■ Problem details ■
Where a line of the records contains the word "site", show that line.

[Items from a data source]
***

{"formula": "In2O3 (indium(III) oxide)", "sg": "C2/m, monoclinic", "case": "(001) surface plane, 6.6 Å film", "lab value": "In2O3 (Ia-3): electron affinity = 4.45 eV", "xc": "r2SCAN", "electron affinity [eV]": 5.4}
{"formula": "YTlSeTe(11-20)", "sg": "P-6m2, hexagonal", "case": "4.2 Å film", "xc": "HSEsol", "electron affinity [eV]": 3.0}
{"formula": "RbSb(100)", "sg": "P2_12_12_1, orthorhombic", "case": "10.8 Å film", "xc": "r2SCAN", "electron affinity [eV]": 2.9}
{"formula": "2H-BaNiO3", "sg": "P63/mmc", "case": "(11-20) surface, 11.2 Å film", "xc": "HSE06", "electron affinity [eV]": 3.4}
{"formula": "YAgS2(11-20)", "sg": "P3m1, trigonal", "case": "8.0 Å film", "xc": "HISS", "electron affinity [eV]": 2.3}
{"formula": "ZrTiS2Se2", "sg": "P2/m", "case": "sheet, 2 layers", "xc": "HSE06+D3(BJ)", "remark": "doubtful: this k-mesh is coarse for a metal", "electron affinity [eV]": 5.5}
{"formula": "Sr2CuGaO3S(100)", "sg": "P4/nmm, tetragonal", "case": "5.8 Å film", "xc": "r2SCAN", "electron affinity [eV]": 3.0}
{"formula": "BaMg2Zn2Ge2(11-20)", "sg": "R-3m, rhombohedral", "case": "4.5 Å film", "xc": "HSE06", "remark": "doubtful: this k-mesh is coarse for a metal", "electron affinity [eV]": 3.1}
{"formula": "Cu2ZnSiS3Se(010)", "sg": "Cm, monoclinic", "case": "14.8 Å film", "xc": "r2SCAN", "electron affinity [eV]": 3.9}
{"formula": "Cd4ZnSe5(11-20)", "sg": "R3m, rhombohedral", "case": "4.2 Å film", "xc": "LDA", "electron affinity [eV]": 3.9}
{"formula": "CaSb", "sg": "R3m", "case": "(11-20) surface, 7.2 Å film", "xc": "r2SCAN", "electron affinity [eV]": 3.8}
{"formula": "BaPdS2", "sg": "Cmcm", "case": "(110) surface, 11.3 Å film", "xc": "AM05", "electron affinity [eV]": 2.5}
{"formula": "Rb2VCl3F(100)", "sg": "Immm, orthorhombic", "case": "10.5 Å film", "xc": "BEEF-vdW", "remark": "not the ground state", "electron affinity [eV]": 2.4}
{"formula": "Cu2CrSe4", "sg": "P-42m, tetragonal", "case": "two-dimensional crystal, 2 layers", "xc": "HSE06", "electron affinity [eV]": 4.5}
{"formula": "perovskite SrIrO3(001)", "case": "11.0 Å film", "xc": "r2SCAN", "electron affinity [eV]": 5.0}
{"formula": "Pb2OF2(100)", "sg": "P4_2/nmc, tetragonal", "case": "16.3 Å film", "xc": "r2SCAN+rVV10", "electron affinity [eV]": 3.1}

DFT results

[LDA] galena (PbS) in Fm-3m, at 4 GPa: volume = 23 Å³ per atom [expt.: PbS (Fm-3m) at ambient pressure: volume = 26.15 Å³/atom (diffraction)]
First-principles data

Crystal, Symmetry, Case, Functional, "avg. 1NN radial relaxation around the defect (+ outward, − inward) [Å]", Maximum host-atom displacement [Å]
Y3InN4, Cmmm, "neutral In vacancy, 32-atom cell", DFT-PBEsol, 0.164, 0.181
HfZrCN, "R3m, no. 160", "neutral missing N atom (VN), 28-atom cell", DFT-PBEsol, 0.064, 0.069
SnGeTe2, Pm, "neutral Te-on-Ge antisite (site 1 of 2), 24-atom cell", DFT-PBEsol, 0.129, 0.282
MoReSn2S8, "P3m1, no. 156", "neutral missing Sn atom (VSn) (site 1 of 2), 36-atom cell", PBE+D3(BJ), -0.171, 0.283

Computed values

* Ge2As2Te5 (P-3m1), +2.4% biaxial strain in the (0001) plane: rVV10 cell length a 4.328 angstrom, length of lattice vector c 16.49 angstrom, density ρ 5.791 g/cm^3, mean nearest-neighbour distance 2.991 angstrom, minimum first-shell coordination distance d_min of As 2.922 angstrom, longest As bond length in the first coordination shell 3.118 angstrom; vs measured: unstrained Ge2As2Te5 (trigonal, P-3m1): a = 4.084, c = 17.01 Å, density = 6.3 g/cm³ (X-ray density)
* AlGaN2 (P4/mmm), -0.5% uniaxial strain along [110]: PBEsol cell length a 2.922 angstrom, length of lattice vector c 4.149 angstrom, density ρ 5.845 g/cm^3, mean nearest-neighbour distance 2.060 angstrom, minimum first-shell coordination distance d_min of Al 2.060 angstrom, longest Al bond length in the first coordination shell 2.075 angstrom
* Ge5Si9 (R3m), -3% biaxial strain in the (0001) plane: PBEsol cell length a 3.778 angstrom, length of lattice vector c 67.68 angstrom, density ρ 3.667 g/cm^3, mean nearest-neighbour distance 2.340 angstrom, minimum first-shell coordination distance d_min of Ge 2.344 angstrom, longest Ge bond length in the first coordination shell 2.393 angstrom
* EuZn2Ge2 (P4/nmm): PBEsol cell length a 4.259 angstrom, length of lattice vector c 10.41 angstrom, density ρ 7.528 g/cm^3, mean nearest-neighbour distance 2.629 angstrom, minimum first-shell coordination distance d_min of Eu 3.238 angstrom, longest Eu bond length in the first coordination shell 3.364 angstrom; vs measured: a = 4.309, c = 10.793 Å (single crystal, single-crystal X-ray diffraction)
* ZrTi3O8 (C222), -1.5% biaxial strain in the (010) plane: PBE cell length a 5.362 angstrom, lattice constant b 10.25 angstrom, length of lattice vector c 5.370 angstrom, density ρ 4.082 g/cm^3, mean nearest-neighbour distance 1.934 angstrom, minimum first-shell coordination distance d_min of Zr 2.044 angstrom
* Ge2STe (Pm), +0.8% biaxial strain in the (100) plane: PBE cell length a 4.356 angstrom, lattice constant b 4.036 angstrom, length of lattice vector c 6.068 angstrom, density ρ 4.779 g/cm^3, mean nearest-neighbour distance 2.562 angstrom, minimum first-shell coordination distance d_min of Te 2.844 angstrom
* InGa3As2Sb2 (Amm2), +3% biaxial strain in the (010) plane: r2SCAN cell length a 4.367 angstrom, lattice constant b 8.392 angstrom, length of lattice vector c 12.41 angstrom, density ρ 5.238 g/cm^3, mean nearest-neighbour distance 2.589 angstrom, minimum first-shell coordination distance d_min of Sb 2.621 angstrom
* InSe, sheet: PBE cell length a 4.069 angstrom, mean nearest-neighbour distance 2.675 angstrom, distance between the outermost atomic planes 5.375 angstrom
* Fe6PbO8 (I4/mmm): PBE+U cell length a 6.846 angstrom, length of lattice vector c 9.659 angstrom
* BaSrRu2O6 (P4/mmm): PBE cell length a 4.010 angstrom, length of lattice vector c 8.012 angstrom, density ρ 6.741 g/cm^3, mean nearest-neighbour distance 2.160 angstrom, minimum first-shell coordination distance d_min of Sr 2.778 angstrom, longest Sr bond length in the first coordination shell 2.836 angstrom
* InGaPAs (Pmm2): PBEsol cell length a 4.051 angstrom, lattice constant b 4.078 angstrom, length of lattice vector c 5.801 angstrom, density ρ 5.033 g/cm^3, mean nearest-neighbour distance 2.450 angstrom
* Pb2ZrTiO6 (Amm2), +1% uniaxial strain along [100]: PBEsol cell length a 4.056 angstrom, lattice constant b 7.991 angstrom, length of lattice vector c 8.331 angstrom, density ρ 7.988 g/cm^3, mean nearest-neighbour distance 2.037 angstrom, minimum first-shell coordination distance d_min of Pb 2.433 angstrom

***

■ Answer for the task ■
SnGeTe2, Pm, "neutral Te-on-Ge antisite (site 1 of 2), 24-atom cell", DFT-PBEsol, 0.129, 0.282
MoReSn2S8, "P3m1, no. 156", "neutral missing Sn atom (VSn) (site 1 of 2), 36-atom cell", PBE+D3(BJ), -0.171, 0.283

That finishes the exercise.